Despite an almost four year track record of ink only on paper or skin, in compliance with my simple request—oft repeated and carefully monitored—there’s blue marker on my favorite couch pillow. Just a bit. It’ll come out.
There’s blue marker on my favorite silk headband. Just a bit. It’ll come out.
There’s blue marker on the carpet. Just a bit. It’ll come out.
There are long artistic streaks of blue marker on the backside of the curtains. A lot. It’ll come out. If it doesn’t, they’re cheap and replaceable. And it’s hidden.
The bigger problem is thathis was all before 7am. And then there was a relatively quick oil change at a creepy oil change chain with a tiny, depressing waiting room…jiffy, even—for an adult. But for a four-year-old it was enough time to go through all the toys, books, and snacks I brought then use coffee stirrer after coffee stirrer to spit at Mama and torment strangers and climb on the checkwriting counter and invent new songs and sing them loudly, then quietly when asked, then loudly, then quietly when asked, then loudly, then quietly when hissed at, then loudly until they called our name.
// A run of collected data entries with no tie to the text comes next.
Computed values

crystal; symmetry; system; theory; result; observed
ZrCoAl₅; P4/mmm; -; r2SCAN-L; formation energy -0.5 eV per atom; -
Ag₅Sn; P2/m; -; HISS; calculated band gap 0.0 eV; -
MgCdZnO₃; P3m1; -; PBEsol+D3; formation energy -1.8 eV per atom; -
Ti2MoCu; P4/mmm; -; r2SCAN+SOC; "density of states within about 0.2 eV of the Fermi level 0.937 states/eV per atom; mean Fermi velocity 3.343 10⁵ m/s"; -
MgZrIrMn; F-43m; -; HSE06; "elastic constant C44 93.21 GPa; largest spin moment on one atom 4.370 μB; Poisson's ratio (Hill average) 0.301"; -
Zr₂VC₃; Immm; fixed Zr₂TiC₃ cell; MS-B86bl; density of states within about 0.2 eV of the Fermi level 0.369 states/eV per atom; -
Zr2TaNbO8F2; P2; +1.5% biaxial strain in the (001) plane; PET-OMAD-S (machine-learned potential); "energy relative to the unstrained cell 5.517 meV/atom; mean in-plane stress, positive in tension 4.335 GPa"; -
CaInO2Br; C2/m; -; PBEsol; elastic Debye temperature 262.3 K; -
CuBC4N4; P-43m; -3% uniaxial strain along [001]; EV93; "mean electronic relative permittivity 3.181; long-wavelength refractive index (mean over directions) 1.784; birefringence (extraordinary less ordinary index) -0.034"; -
L12 TaCo₃; Pm-3m; -; PBEsol; formation energy -0.3 eV per atom; -
ordered Al₀.₂₅In₀.₇₅P₀.₂₅As₀.₇₅; Cm; -; r2SCAN; "mean distance from In to its 6 nearest neighbours 2.811 Å; mean distance from Al to its 6 nearest neighbours 2.657 Å"; -
chalcopyrite CuTlSe₂; -; -; r2SCAN; "density 6.880 g/cm³; mean distance to the nearest neighbour 2.487 Å; lattice constant a 5.892 Å; lattice constant c 11.85 Å; mean distance from Tl to its 4 nearest neighbours 2.721 Å"; density = 7.08 g/cm³ (chalcopyrite), a = 5.844, c = 11.65 Å (chalcopyrite, 298 K, low-temperature form)
ordered Mo₀.₇₅W₀.₂₅O₃; Cm; pressurized to 6 GPa; PBEsol; calculated band gap 1.0 eV; -
chalcopyrite silver aluminum ditelluride; -; uniaxially strained by -0.8% along [110]; BLYP; calculated smallest direct gap 1.189 eV; unstrained AgAlTe2 (I-42d): band gap = 2.35 eV
LaHTeS; Pm; -; MACE-MPA-0 (machine-learned potential); "shear modulus (Hill average) 13.30 GPa; Young's modulus (Hill average) 33.96 GPa; highest zone-centre vibration of the computed cell 2540 cm⁻¹; Poisson's ratio (Hill average) 0.276; longitudinal speed of sound in a polycrystal 3.055 km/s; transverse speed of sound in a polycrystal 1.698 km/s"; -
ruthenia; Pnnm; fixed RuN₂ cell; MACE-MPA-0 (machine-learned potential); highest zone-centre vibration of the computed cell 739.3 cm⁻¹; -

- Co2GaSn (No. 123): PBEsol calculated band gap 0.0 eV
- MoN2Zr (No. 166), -0.75% biaxial strain in the (10-10) plane: PBE calculated band gap 0.0 eV
- Co11HfY (No. 44), +3.38% shear strain between [001] and [010]: PET-OMat-S (machine-learned potential) energy relative to the unstrained cell 1.995 meV/atom, shear stress 1.460 GPa
- zinc metasilicate (No. 12), at 6 GPa: SevenNet-l3i5 (machine-learned potential) volume 10 Å³/atom [expt.: ZnSiO3 (C2/c) at ambient pressure: volume = 11.05 Å³/atom (diffraction)]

DFT results

When cubic Ir7In (Fm-3m) is calculated with PET-MAD-S 1.6 (machine-learned potential) (remark: without LO-TO splitting), the highest Γ-point phonon frequency is 228 cm-1.

When In3AsSb2 (Cm) (-0.8% uniaxial strain along [010]) is calculated with DFT-PBEsol, the first-shell In bond distance (max.) is 3.853 Å.

We ran MACE-MPA-0 (machine-learned potential) on monoclinic Rb4ZnCdGeSn (Cm) and found that its formation energy is -0.12 eV atom⁻¹.

We ran RPA@r²SCAN on hexagonal IrSb (P63mc) and found that its formation energy is 0.32 eV atom⁻¹.

We ran r²SCAN-L on orthorhombic CaFeRhP2 (F222) (I-4m2 site ordering) and found that its calculated VBM–CBM gap is 0.00 eV.

We ran DFT-PBEsol on orthorhombic SrCaNb2O6 (Pmn21) (+2.25% uniaxial deformation along [010]) and found that its volume per atom is 12.6 A^3/atom.

When trigonal rhenium(VI) chloride (P-31m) is calculated with r²SCAN+rVV10, the ρ is 4.010 g/cm³, the average nearest-neighbour interatomic distance is 2.284 Å, the lattice parameter a is 5.923 Å, the unit-cell edge length c is 5.437 Å and the avg. NN distance at the Re site (6 neighbors) is 2.284 Å.

When triclinic Ti8FeCo3In4 (P1) (4 GPa) is calculated with hybrid DFT (HSE06), the density of electronic states g(E) within roughly 0.4 eV on either side of the Fermi level is 0.465 states/eV per atom.

We ran DFT-PBEsol on trigonal CoNi3Sn2 (P-3m1) and found that its volume per atom is 13.3 A^3/atom.

We ran DFT (r2SCAN) on rhombohedral MgMn2GeO6 (R3) (remark: not the ground state) and found that its volume per atom is 10.0 A^3/atom.

We ran PBEsol+DMFT on MnAu9Co2 (P4/mmm) and found that its largest local d moment surviving at long times in the paramagnet is 3.874 μ_B and its largest unscreened (instantaneous) d-shell local moment is 3.945 μ_B.

We ran r²SCAN+D3(BJ)-ATM on orthorhombic La2Cu2AlGa5 (Amm2) (+1.2% uniaxial deformation along [001]) and found that its calculated VBM–CBM gap is 0.00 eV.

We ran DFT-PBEsol on AgAlSiTe4 (I-4) (+2.4% uniaxial strain along [001]) and found that its mh* (harmonic average over directions) is 0.245 m_0, its strain-induced change in total energy is 1.676 meV atom⁻¹ and its uniaxial stress (tension positive) is 0.788 GPa.

We ran hybrid DFT (HSE06) on tetragonal W3MoCu2Al10 (P4/mmm) (under biaxial strain of +1% in the (001) plane, other dimensions fixed) and found that its calculated VBM–CBM gap is 0.00 eV.

Measurements on CV2 (Pbcn) at ambient pressure find a volume of 10.99 Å³/atom (diffraction). We ran MACE-MPA-0 (machine-learned potential) on α-CV2 (2.5 GPa) and found that its volume per atom is 10.8 A^3/atom.

When tetragonal Cd4ZnSeTe4 (I-4m2) is calculated with DFT-PBEsol, the elastic stiffness c13 is 38.69 GPa, the elastic stiffness c33 is 58.00 GPa, the elastic stiffness c44 is 21.39 GPa, the polycrystalline Poisson's ratio ν (Hill average) is 0.344, the longitudinal wave velocity of the polycrystalline aggregate is 3.380 km s⁻¹ and the polycrystalline transverse sound velocity is 1.649 km s⁻¹.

And then there was the supermarket where there was pushing the cart too hard and pulling the cart too fast and running off and responding to gentle and to polite and to clenched teeth and to threats all the same. Begrudgingly, nastily, saucily. And temporarily.
When told he would fall if he climbed on the side of the cart, he got off. When told again, and given a brief reminder about balance and gravity, he got off. When told again, he got off. And when I turned my back to load items onto the conveyor belt of “almost-done-thank-you-lord”-ishness, he tipped the cart, and I caught it with one arm just before it crushed him, righting the cart and wrenching my back all with baby strapped into the wrap on my chest. And I almost cried.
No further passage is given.